2695 Main Street - Cock and Bull Tavern
The first reference to this house as a tavern was in May 1789, when William Compton petitioned for a tavern license. He wrote that he had recently purchased a house in Maidenhead opposite the Presbyterian Church and, being encouraged by his neighbors and friends to keep a house of entertainment, solicited a license for the ensuing year. In 1804, John Moore applied for his first license at this location. This tavern was used for many years as a place to hold the annual township meetings. In 1816, a meeting was held here to petition for the township’s name change from Maidenhead to Lawrence. Dr. Gosman, a minister of the Lawrenceville Presbyterian Church, is said to have spoken of visits to the tavern by some of his congregants as “the thirst after righteousness.” In the 1890’s, Ed Conover kept his stage coach in a barn behind the tavern.
2688 Main Street - Lawrenceville Presbyterian Church
This is one of the oldest Presbyterian churches in New Jersey.
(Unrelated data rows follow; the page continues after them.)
Simulation summary

ScAl3N4 (Cm); TASK; calculated difference between the minimum direct gap and the fundamental gap with the TASK functional: 0.10 eV
Sc2YN3 (P-3m1); TASK; calculated difference between the minimum direct gap and the fundamental gap with the TASK functional: 0.79 eV
Zn4OF6 (P4_2/nmc); TASK; calculated difference between the minimum direct gap and the fundamental gap with the TASK functional: 0.10 eV
CuTaO3 (C2/m); TASK; calculated difference between the minimum direct gap and the fundamental gap with the TASK functional: 0.04 eV
Th3P4-type trizirconium tetranitride; TASK; calculated difference between the minimum direct gap and the fundamental gap with the TASK functional: 0.00 eV
AlY3Se6 (Cmc2_1); TASK; calculated difference between the minimum direct gap and the fundamental gap with the TASK functional: 0.01 eV
In2MgGeN4 (I-42m); TASK; calculated difference between the minimum direct gap and the fundamental gap with the TASK functional: 0.00 eV
Ga2MgSiN4 (I-42m); TASK; calculated difference between the minimum direct gap and the fundamental gap with the TASK functional: 0.20 eV
NaErTi2O6 (Pmc21); TASK (remark: 4f levels left out); calculated difference between the minimum direct gap and the fundamental gap with the TASK functional: 0.03 eV
SmNbO4 (C2/c); TASK (remark: 4f levels left out); calculated difference between the minimum direct gap and the fundamental gap with the TASK functional: 0.14 eV
Ge3Sb2O9 (P6_3/m); TASK; calculated difference between the minimum direct gap and the fundamental gap with the TASK functional: 0.36 eV
Mg4HfN4 (P-1); TASK; calculated difference between the minimum direct gap and the fundamental gap with the TASK functional: 0.25 eV
strontium tungsten oxide (P4/nbm); TASK; calculated difference between the minimum direct gap and the fundamental gap with the TASK functional: 0.00 eV
wolframite-type ScTaO4 (P2/c); TASK; calculated difference between the minimum direct gap and the fundamental gap with the TASK functional: 0.00 eV
ordered Mg0.25Cd0.75Se (P-43m); TASK; calculated difference between the minimum direct gap and the fundamental gap with the TASK functional: 0.00 eV
stibioclaudetite (SbAsO3); TASK; calculated difference between the minimum direct gap and the fundamental gap with the TASK functional: 0.08 eV
ZrMgN2 (I4_1/amd); TASK; calculated difference between the minimum direct gap and the fundamental gap with the TASK functional: 0.00 eV
Mg2Ge3O8 (P4332); TASK; calculated difference between the minimum direct gap and the fundamental gap with the TASK functional: 0.04 eV
Zn3WN4 (Pmn21); TASK; calculated difference between the minimum direct gap and the fundamental gap with the TASK functional: 0.21 eV
SnTiO4 (I4_1md); TASK; calculated difference between the minimum direct gap and the fundamental gap with the TASK functional: 0.00 eV
Si2Se (Cmcm); TASK; calculated difference between the minimum direct gap and the fundamental gap with the TASK functional: 0.00 eV
Sc3MoO6 (R-3); TASK; calculated difference between the minimum direct gap and the fundamental gap with the TASK functional: 0.03 eV
RhSr2BaO5 (Immm); TASK; calculated difference between the minimum direct gap and the fundamental gap with the TASK functional: 0.00 eV
ScTeO3F (P2_1/m); TASK; calculated difference between the minimum direct gap and the fundamental gap with the TASK functional: 0.10 eV
ZnAg2SiSe4 (I-4); TASK; calculated difference between the minimum direct gap and the fundamental gap with the TASK functional: 0.00 eV
N2S3O5 (P2_1/c); TASK; calculated difference between the minimum direct gap and the fundamental gap with the TASK functional: 0.00 eV
BeZnGe2N4 (I-4); TASK; calculated difference between the minimum direct gap and the fundamental gap with the TASK functional: 0.00 eV
zinc-blende AlAs (F-43m); TASK; calculated difference between the minimum direct gap and the fundamental gap with the TASK functional: 1.27 eV
BaMg6O17As4 (R-3m); TASK; calculated difference between the minimum direct gap and the fundamental gap with the TASK functional: 0.06 eV
Al2GaP3 (Pmn2_1); TASK; calculated difference between the minimum direct gap and the fundamental gap with the TASK functional: 0.00 eV
Ba4OF6 (P4_2/nmc); TASK; calculated difference between the minimum direct gap and the fundamental gap with the TASK functional: 0.00 eV
CNSOF5 (P-1); TASK; calculated difference between the minimum direct gap and the fundamental gap with the TASK functional: 0.09 eV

Simulation summary

crystal, space group, system, measured, theory, remark, result
orthorhombic Pb2Sn2S3Te, "Pmm2, orthorhombic", -3.6% [100] uniaxial strain, -, DFT (PBEsol), -, "strain energy per atom 6.446 meV/atom; σ (uniaxial, tension positive) -2.080 GPa"
NiPd5Si3, I-4m2, -, -, DFT (PBEsol), -, electronic DOS in a window of about ±0.2 eV centered on the Fermi energy 0.464 states/eV per atom
rhombohedral Nb3Ru4In, "R-3m, rhombohedral", biaxially strained by +0.75% in the (0001) plane, -, DFT-LDA, -, electronic DOS in a window of about ±0.2 eV centered on the Fermi energy 1.088 states/eV per atom
C2H6Zn, P21/c, on the lattice of C2H6Cd, -, CAM-B3LYP, -, "theoretical direct gap E_g,dir 8.515 eV"
Ga4C2SSe, I-4, -, -, r2SCAN meta-GGA, -, m_h* (harmonic average over directions) 0.304 m_e; Hill-averaged shear modulus G_H 67.54 GPa; Young's modulus E in the Hill approximation 168.0 GPa; stiffness matrix element C11 174.9 GPa; stiffness matrix element C12 72.11 GPa
anticotunnite lithium sulphide, -, -, -, PBEsol+D3, -, "speed of sound (shear waves, polycrystal) 4.071 km s⁻¹; Θ_D (elastic) 562.0 K"
orthorhombic aluminium telluride, "Imm2, orthorhombic", -, Al2Te3 (phase not stated): band gap 2.5 eV, GLLB-SC, -, theoretical electronic band gap 2.21 eV
CrNbCN, C2/m, -, -, r2SCAN meta-GGA, -, average distance from the Cr site to its 6 nearest neighbors 2.138 angstrom
trigonal Mg6SSeTe4, "P3m1, trigonal", "+2.25% shear, axes [0001] and [11-20]", -, HSE06 hybrid DFT, -, "theoretical direct gap E_g,dir 2.649 eV; m_h* (harmonic average over directions) 0.574 m_e; strain energy per atom 0.601 meV/atom; shear stress σ_s 0.280 GPa"
orthorhombic rubidium tetrafluoromanganate(II), "Fmmm, orthorhombic", -, -, MACE-MPA-0+D3(BJ) (machine-learned potential), -, mean atomic volume 18.6 Å³ per atom
SnPbGe3Si, Cm, Cm order with 57% unlike pairs, -, WC, doubtful: it includes the strain energy of another functional's geometry, "E − E(Cm order, 71% unlike pairs) 1.682 meV/atom"
monoclinic TiMo2S6, "Cm, monoclinic", biaxially strained by +2% in the (100) plane, -, rev-vdW-DF2, -, electronic DOS in a window of about ±0.2 eV centered on the Fermi energy 0.412 states/eV per atom; strain energy per atom 4.747 meV/atom; mean biaxial stress (tension positive) 2.094 GPa
cubic Sr2MnReO6, "Fm-3m, cubic", -, -, optB86b-vdW+U, doubtful, electronic DOS in a window of about ±0.2 eV centered on the Fermi energy 0.403 states/eV per atom; spin polarisation near the Fermi level -48.22 %; maximum atom-resolved spin moment 4.404 Bohr magnetons
Na2BrI, -, atomically thin sheet, -, MS2, doubtful, CBM depth below vacuum 1.71 eV
Cs2ZrClBr5, I4mm, -, -, OFR2, doubtful, m_h* (harmonic average over directions) 1.260 m_e
tetragonal CsRbH2Cl4, "I422, tetragonal", at p = 1 GPa, -, r2SCAN meta-GGA, -, mean atomic volume 26.7 Å³ per atom
tetragonal Rh5Fe, "P4/mmm, tetragonal", -, -, r2SCAN meta-GGA, not the ground state, electronic DOS in a window of about ±0.2 eV centered on the Fermi energy 1.220 states/eV per atom; spin polarisation near the Fermi level -1.61 %; maximum atom-resolved spin moment 3.055 Bohr magnetons
orthorhombic BaAg2SiS3Se, "Cmm2, orthorhombic", -, -, DFT (PBEsol), -, mean atomic volume 22.9 Å³ per atom
monoclinic BaTi2AlO6, "Cm, monoclinic", +2% [001] uniaxial strain, -, DFT (PBEsol), -, magnetization M 0.10 μB per atom
tetragonal RbKH2I4, "I4, tetragonal", -, -, TASK, -, theoretical electronic band gap 5.23 eV
SnSi5, R32, -, -, DFT (PBEsol), doubtful: the gap is so narrow that the bands may be inverted, m_h* (harmonic average over directions) 0.231 m_e
Sn2GeZnO4, Pm, -, -, GAM, doubtful: it includes the strain energy of another functional's geometry, formation energy -1.06 eV atom⁻¹
monoclinic Sn2Zn3Se2Te3, "C2/m, monoclinic", -, -, PET-OMAD-S (machine-learned potential), -, "Hill-averaged shear modulus G_H 22.81 GPa; Young's modulus E in the Hill approximation 59.59 GPa; isotropic Poisson ratio (VRH) 0.306; isotropic aggregate V_P 3.483 km s⁻¹; speed of sound (shear waves, polycrystal) 1.842 km s⁻¹; Θ_D (elastic) 212.3 K"
scheelite-type lutetium orthovanadate, "I4_1/a, tetragonal", +1.6% [100] uniaxial strain, -, r2SCAN meta-GGA, -, "strain energy per atom 1.411 meV/atom; σ (uniaxial, tension positive) 2.769 GPa"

Simulation summary

TiMo11 (Cmmm), (010) surface, 6.6 Å film; MACE-MPA-0 (machine-learned potential); surface energy per unit area: 2.88 J/m2
CaLa2Zn (P4mm), (110) surface, 10.3 Å film; r2SCAN; surface energy per unit area: 0.69 J/m2
Sc-Ag-Zn compound ScAg₂Zn (No. 99), (1 1 0)-oriented surface, 9.4 Å thin film; N12 (remark: doubtful: it includes the strain energy of another functional's geometry); surface energy per unit area: 1.07 J/m2
Co2Pt2Ni3 (C2/m), (100) surface, 8.0 Å film; EAM (force field); surface energy per unit area: 2.49 J/m2
Ir-Cu-Al compound Ir₄CuAl₅ (No. 123), (1 1 0)-oriented surface, 8.4 Å thin film; r2SCAN+SOC (remark: doubtful: it includes the strain energy of another functional's geometry); surface energy per unit area: 1.93 J/m2
Zn5S4Te (I-4), (100) surface, 13.0 Å film; r2SCAN+D3(BJ); surface energy per unit area: 1.12 J/m2
titanium vanadium nitride (Ti₃V₂N₄) (No. 12), (0 0 1)-oriented surface, 12.4 Å thin film; HSE06 (remark: doubtful: it includes the strain energy of another functional's geometry); surface energy per unit area: 2.74 J/m2
Ca-Au-In compound CaAuIn₂ (No. 63), (1 1 0)-oriented surface, 8.4 Å thin film; HSE06 (remark: doubtful: it includes the strain energy of another functional's geometry); surface energy per unit area: 0.89 J/m2
strontium manganese silicide (SrMnSi) (No. 129), (1 0 0)-oriented surface, 3.9 Å thin film; PBEsol+SOC; surface energy per unit area: 1.23 J/m2
Cu₂HfSSe₂(0 0 1) slab (No. 12), 6.6 Å thin film; HISS (remark: doubtful: it includes the strain energy of another functional's geometry); surface energy per unit area: 0.31 J/m2
Sc-Au compound ScAu₄ (No. 87), (0 0 1)-oriented surface, 8.1 Å thin film; WC (remark: doubtful: it includes the strain energy of another functional's geometry); surface energy per unit area: 1.56 J/m2
Ruddlesden-Popper Rb₃Cd₂Cl₇(1 0 0) slab, 7.8 Å thin film; PBEsol; surface energy per unit area: 0.17 J/m2
Pd-Au-Ag-Sn compound Pd₂AuAgSn₄ (No. 164), (101̄0)-oriented surface, 10.8 Å thin film; LDA (remark: doubtful: it includes the strain energy of another functional's geometry); surface energy per unit area: 1.08 J/m2
PbVAsO₆(112̄0) slab (No. 149), 7.5 Å thin film; HSE06; surface energy per unit area: 0.29 J/m2
TaMo6 (R-3), (11-20) surface, 11.8 Å film; WC (remark: doubtful: it includes the strain energy of another functional's geometry); surface energy per unit area: 3.46 J/m2
V3Cr2Ru (P4/mmm), (101) surface, 8.3 Å film; PET-OMat-S (machine-learned potential); surface energy per unit area: 3.08 J/m2
Ir-Ni compound Ir₃Ni (No. 123), (1 1 0)-oriented surface, 5.7 Å thin film; PBEsol; surface energy per unit area: 3.18 J/m2
silver zinc phosphate (AgZnPO₄) (No. 82), (1 0 0)-oriented surface, 7.7 Å thin film; PBEsol+U (remark: doubtful: it includes the strain energy of another functional's geometry); surface energy per unit area: 0.57 J/m2
Cs₂RbNbOF₅(1 0 0) slab (No. 107), 6.6 Å thin film; PBEsol; surface energy per unit area: 0.21 J/m2
lanthanum rhodium nickel silicide (LaRhNiSi₂) (No. 119), (1 0 0)-oriented surface, 6.1 Å thin film; PBEsol; surface energy per unit area: 1.63 J/m2
titanium ruthenium boride (Ti₂RuB₂) (No. 127), (1 0 0)-oriented surface, 11.6 Å thin film; r2SCAN; surface energy per unit area: 3.71 J/m2
Cd₄ZnSe₂Te₃(112̄0) slab (No. 160), 8.8 Å thin film; PBEsol; surface energy per unit area: 0.27 J/m2
CaLa2HfO6 (P21/c), (010) surface, 11.9 Å film; PBEsol; surface energy per unit area: 1.04 J/m2
Ti2In2N (R-3m), (11-20) surface, 9.4 Å film; HSE06 (remark: doubtful: it includes the strain energy of another functional's geometry); surface energy per unit area: 1.26 J/m2
Sr-Ag-Zn compound Sr₂AgZn (No. 123), (1 1 0)-oriented surface, 10.9 Å thin film; PBEsol; surface energy per unit area: 0.58 J/m2
lead tin sulfide (Pb₃SnS₄) (No. 166), (101̄0)-oriented surface, 3.6 Å thin film; r2SCAN; surface energy per unit area: 0.43 J/m2
sodium chromium fluoride (Na₂CrF₄) (No. 14), (0 1 0)-oriented surface, 14.0 Å thin film; vdW-DF-C09 (remark: doubtful: it includes the strain energy of another functional's geometry); surface energy per unit area: 0.60 J/m2
ZrTi2Nb6 (C2/m), (001) surface, 14.0 Å film; PBEsol; surface energy per unit area: 2.22 J/m2
Mg-Y-Sc compound MgY₂Sc (No. 99), (1 1 0)-oriented surface, 7.4 Å thin film; PBEsol; surface energy per unit area: 1.08 J/m2
MnRu2As (Fm-3m), (110) surface, 4.2 Å film; PBEsol+SOC; surface energy per unit area: 1.81 J/m2
zirconium niobium nitride (ZrNbN) (No. 129), (1 0 0)-oriented surface, 6.6 Å thin film; r2SCAN+rVV10; surface energy per unit area: 2.72 J/m2
palladium selenide (Pd₅Se₄) (No. 14), (0 1 0)-oriented surface, 9.2 Å thin film; r2SCAN; surface energy per unit area: 0.86 J/m2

The front of the building was constructed in 1764. Additions that lengthened the church were built in 1833 and 1853. It is constructed in the Georgian style with Palladian windows on the second floor, elliptical fanlight in the top floor and a cupola. The adjacent cemetery, which dates to 1713, contains graves of colonial settlers and Revolutionary War soldiers. The same year, John Hart, Speaker of the state’s General Assembly in 1776 and a signer of the Declaration of Independence, was baptized by this congregation. In 1810, the church’s minister, Rev. Isaac Van Arsdale Brown established the Academy of Maidenhead, which later became The Lawrenceville School.